About Dry Irish Stout
Dry Irish stout is the most famous beer style from Ireland, epitomized by Guinness. Despite appearing heavy and filling, it’s actually a light-bodied, highly drinkable beer at 4-5% ABV. The dry finish, roasted barley character, and creamy nitrogen head define this classic style.
Recipe Overview
Batch Size: 5 gallons
ABV: 4.2%
IBU: 40
Color: Black (40 SRM)
Method: Extract with specialty grains
Ingredients
Fermentables
- 6 lbs Light Dry Malt Extract
- 1 lb Roasted Barley (unmalted)
- 0.5 lb Flaked Barley (for head retention)
- 0.5 lb Crystal 80L
Hops
- 1.5 oz East Kent Goldings (5% AA) – 60 minutes
Yeast
- Wyeast 1084 Irish Ale or White Labs WLP004 Irish Ale
- Or Safale S-04 (dry yeast)
Other
- 5 oz corn sugar (priming)
- 1 Whirlfloc tablet (15 min)
Brew Day Process
Steep Grains
Crush roasted barley, flaked barley, and crystal malt. Steep in 2.5 gallons water at 155°F for 30 minutes. Remove grain bag and let drain.
Boil
Bring to boil, add DME, return to boil. Add East Kent Goldings hops. Boil 60 minutes. Add Whirlfloc at 15 minutes remaining.
Cool and Ferment
Cool to 68°F, transfer to fermenter, top to 5 gallons. Pitch yeast.
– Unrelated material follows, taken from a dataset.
Calculated properties

Crystal & Case & Functional & Remark & Result \\
\hline
gallium zinc oxide (amorphous, 2 Ga per 1 Zn) & Ga atom (with a share of the trapped electrons; neighbours O at 1.88, 1.92 and 1.93 Å; nearest metal Zn at 2.35 Å; 3.33 Å from the defect) at interstitial H (charge -1; as a hydroxyl; nearest metals Ga at 2.4 Å, Zn at 2.4 Å, Ga at 2.7 Å, Ga at 2.9 Å and Ga at 2.9 Å) & LAK on r2SCAN geometries & such values missed their lab check; a learned potential made the glass; metals trap two of the electrons, and in HSE06 such forms are almost never as stable as charge +1; includes a lasting rearrangement of the glass & gallium-71 quadrupolar coupling C_Q -29.6 MHz; asymmetry η$_Q$ of the quadrupole coupling tensor 0.19 \\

Ferment at 65-68°F for 10-14 days.
Bottle or Keg
For authentic Guinness experience, consider kegging with nitrogen/CO2 mix. For bottles, prime normally with corn sugar.
Tasting Notes
Expect roasted coffee and chocolate notes, creamy mouthfeel despite light body, subtle hop bitterness, and a dry finish that invites another sip.